■ TASK INSTRUCTIONS: Copy word for word, please, the lines of the entries below running from the one containing "Ge 2.068 -1.471 6.887" to the one containing "Ge 2.015 -1.549 7.007", both ends included.

AVAILABLE RECORDS Start Marker

Relaxed structures: CuGeO3

In CuGeO3, one O atom in 18 (3-fold site) was replaced by H, As or Br. All runs used one cell of 30 atoms, in which the atoms and the lattice relaxed.

H substituting for O (3-fold site) in CuGeO3 (Pmma), 1 in 18, spin-polarized, not the ground state, relaxed in r2SCAN+D3(BJ):
30
Lattice="0.0191 2.9442 4.802 0.0122 -5.885 4.7999 8.2769 0.0064 0.0283" pbc="T T T"
Cu 4.143 0.005 0.038
O 6.16 0.005 1.689
Ge 2.046 -1.465 2.081
Ge 6.21 -1.45 2.722
Ge 6.217 1.455 2.726
O 2.038 -2.94 3.075
O 2.1 -0.012 3.11
O 7.721 1.405 3.602
O 4.795 -1.47 3.741
O 7.64 -1.403 3.704
O 4.805 -4.412 3.759
O 7.636 -4.406 3.821
O 4.836 1.476 3.776
Cu 4.14 -2.937 4.815
Cu 8.222 -2.933 4.798
Cu 0.028 0.002 4.785
Cu 4.147 -0.001 4.818
O 0.664 1.515 5.842
O 3.481 -4.402 5.895
O 0.642 -1.51 5.883
O 3.499 -1.469 5.891
O 3.502 1.468 5.893
H 0.811 -4.394 6.013
O 6.268 -2.933 6.561
O 6.261 -0.002 6.561
Ge 2.073 -4.405 6.934
Ge 2.068 -1.471 6.887
Ge 6.249 -1.464 7.563
O 2.106 -2.919 7.926
Cu 8.258 -2.946 9.562

H substituting for O (3-fold site) in CuGeO3 (Pmma), 1 in 18, spin-polarized, not the ground state, relaxed in rVV10:
30
Lattice="0.0249 3.0071 4.8897 0.0177 -6.0095 4.8868 8.3822 0.0068 0.0383" pbc="T T T"
Cu 4.194 0.005 0.045
O 6.254 0.005 1.723
Ge 2.071 -1.495 2.117
Ge 6.292 -1.482 2.782
Ge 6.289 1.487 2.785
O 2.054 -3.002 3.133
O 2.121 -0.012 3.169
O 7.828 1.439 3.68
O 4.836 -4.506 3.817
O 4.833 -1.5 3.804
O 7.759 -1.439 3.78
O 4.861 1.509 3.834
O 7.74 -4.5 3.923
Cu 4.202 -2.999 4.909
Cu 8.334 -2.993 4.898
Cu 0.028 0.002 4.872
Cu 4.201 -0.001 4.91
O 0.666 1.55 5.941
O 3.57 -4.493 6.022
O 0.642 -1.544 5.987
O 3.581 -1.5 6.016
O 3.584 1.499 6.02
H 0.843 -4.48 6.101
O 6.369 -2.992 6.685
O 6.358 -0.003 6.687
Ge 2.102 -1.502 7.01
Ge 2.111 -4.497 7.057
Ge 6.335 -1.495 7.714
O 2.128 -2.979 8.075
Cu 8.375 -3.013 9.745

As substituting for O (3-fold site) in CuGeO3 (Pmma), 1 in 18, spin-polarized, not the ground state, relaxed in rVV10 (doubtful):
30
Lattice="-0.1538 3.046 4.9965 -0.1229 -6.0786 4.989 8.6712 -0.0302 -0.2429" pbc="T T T"
Cu 4.386 -0.001 0.02
O 6.06 -0.022 1.726
Ge 2.15 -1.527 1.99
Ge 6.294 -1.525 2.742
Ge 6.158 1.498 2.712
O 2.025 -3.054 2.979
O 2.264 -0.086 3.111
O 7.935 1.431 3.24
O 7.938 -1.431 3.41
O 4.986 -1.545 3.942
O 5.004 1.507 4.021
O 5.143 -4.547 4.063
Cu -0.006 -2.949 4.666
Cu -0.049 0 4.835
Cu 4.287 -3.033 5.014
Cu 4.218 -0.037 4.985
O 0.591 -1.598 5.903
O 0.577 1.554 5.855
O 3.47 1.485 6.006
O 3.54 -4.543 6.075
O 3.52 -1.532 6.065
As -0.157 -4.569 6.337
O 6.033 -3.008 6.786
O 6.134 -0.02 6.763
Ge 2.015 -1.549 7.007
Ge 2.131 -4.568 7.158
Ge 6.22 -1.506 7.79
O 2.111 -2.986 8.154
O 7.926 -1.554 8.482
Cu -0.147 -3.136 9.666

Br substituting for O (3-fold site) in CuGeO3 (Pmma), 1 in 18, spin-polarized, not the ground state, relaxed in r2SCAN+D3(BJ):
30
Lattice="-0.1398 2.9549 4.9317 -0.1436 -5.8812 4.9144 8.7048 0.0037 -0.2376" pbc="T T T"
Cu 4.4 0.045 -0.038
O 6.123 -0.003 1.684
Ge 2.198 -1.452 1.874
Ge 2.991 1.494 2.492
Ge 6.349 -1.461 2.69
Ge 6.202 1.459 2.669
O 2.137 -2.939 2.855
O 2.347 -0.075 3.007
O 7.932 -1.388 3.409
O 4.555 1.474 3.475
O 5.154 -4.393 3.943
O 5.081 -1.453 3.884
O 7.266 1.404 4.021
Cu -0.033 -2.916 4.639
Cu 8.522 0.002 4.621
Cu 4.298 -2.916 4.86
Cu 4.264 -0.03 4.918
O 0.761 -1.481 5.688
O 0.682 1.488 5.733
O 3.322 -4.341 5.752
O 3.528 1.487 5.85
O 3.604 -1.505 5.985
Br 0.09 -4.367 6.506
O 6.121 0.016 6.642
O 6.039 -2.92 6.668
Ge 2.077 -1.487 6.831
Ge 6.243 -1.446 7.644
O 2.178 -2.85 7.997
O 7.87 -1.479 8.293
Cu 8.376 -2.966 9.434

Br substituting for O (3-fold site) in CuGeO3 (Pmma), 1 in 18, spin-polarized, not the ground state, relaxed in rVV10:
30
Lattice="-0.0876 3.0191 5.0377 -0.093 -6.0066 5.0185 8.7344 0.0051 -0.1505" pbc="T T T"
Cu 4.418 0.038 0.021
O 6.199 -0.003 1.776
Ge 2.185 -1.476 1.962
Ge 3.011 1.525 2.601
Ge 6.422 -1.491 2.81
Ge 6.281 1.498 2.773
O 2.101 -3.001 2.96
O 2.32 -0.068 3.129
O 8.042 -1.408 3.546
O 4.602 1.511 3.619
O 5.115 -1.48 4.016
O 5.209 -4.489 4.081
O 7.381 1.458 4.145
Cu 0.045 -2.965 4.691
Cu 8.602 0.002 4.815
Cu 4.371 -2.975 5.025
Cu 4.321 -0.03 5.093
O 0.779 -1.522 5.834
O 3.408 -4.438 5.93
O 0.709 1.527 5.876
O 3.619 1.521 6.055
O 3.689 -1.54 6.194
Br 0.185 -4.465 6.555
O 6.264 0.021 6.838
O 6.168 -2.975 6.852
Ge 2.108 -1.524 7.022
Ge 6.372 -1.475 7.861
O 2.19 -2.923 8.221
O 8.037 -1.519 8.536
Cu 8.529 -3.04 9.693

AVAILABLE RECORDS End Marker

■ OUTPUT:
Ge 2.068 -1.471 6.887
Ge 6.249 -1.464 7.563
O 2.106 -2.919 7.926
Cu 8.258 -2.946 9.562

H substituting for O (3-fold site) in CuGeO3 (Pmma), 1 in 18, spin-polarized, not the ground state, relaxed in rVV10:
30
Lattice="0.0249 3.0071 4.8897 0.0177 -6.0095 4.8868 8.3822 0.0068 0.0383" pbc="T T T"
Cu 4.194 0.005 0.045
O 6.254 0.005 1.723
Ge 2.071 -1.495 2.117
Ge 6.292 -1.482 2.782
Ge 6.289 1.487 2.785
O 2.054 -3.002 3.133
O 2.121 -0.012 3.169
O 7.828 1.439 3.68
O 4.836 -4.506 3.817
O 4.833 -1.5 3.804
O 7.759 -1.439 3.78
O 4.861 1.509 3.834
O 7.74 -4.5 3.923
Cu 4.202 -2.999 4.909
Cu 8.334 -2.993 4.898
Cu 0.028 0.002 4.872
Cu 4.201 -0.001 4.91
O 0.666 1.55 5.941
O 3.57 -4.493 6.022
O 0.642 -1.544 5.987
O 3.581 -1.5 6.016
O 3.584 1.499 6.02
H 0.843 -4.48 6.101
O 6.369 -2.992 6.685
O 6.358 -0.003 6.687
Ge 2.102 -1.502 7.01
Ge 2.111 -4.497 7.057
Ge 6.335 -1.495 7.714
O 2.128 -2.979 8.075
Cu 8.375 -3.013 9.745

As substituting for O (3-fold site) in CuGeO3 (Pmma), 1 in 18, spin-polarized, not the ground state, relaxed in rVV10 (doubtful):
30
Lattice="-0.1538 3.046 4.9965 -0.1229 -6.0786 4.989 8.6712 -0.0302 -0.2429" pbc="T T T"
Cu 4.386 -0.001 0.02
O 6.06 -0.022 1.726
Ge 2.15 -1.527 1.99
Ge 6.294 -1.525 2.742
Ge 6.158 1.498 2.712
O 2.025 -3.054 2.979
O 2.264 -0.086 3.111
O 7.935 1.431 3.24
O 7.938 -1.431 3.41
O 4.986 -1.545 3.942
O 5.004 1.507 4.021
O 5.143 -4.547 4.063
Cu -0.006 -2.949 4.666
Cu -0.049 0 4.835
Cu 4.287 -3.033 5.014
Cu 4.218 -0.037 4.985
O 0.591 -1.598 5.903
O 0.577 1.554 5.855
O 3.47 1.485 6.006
O 3.54 -4.543 6.075
O 3.52 -1.532 6.065
As -0.157 -4.569 6.337
O 6.033 -3.008 6.786
O 6.134 -0.02 6.763
Ge 2.015 -1.549 7.007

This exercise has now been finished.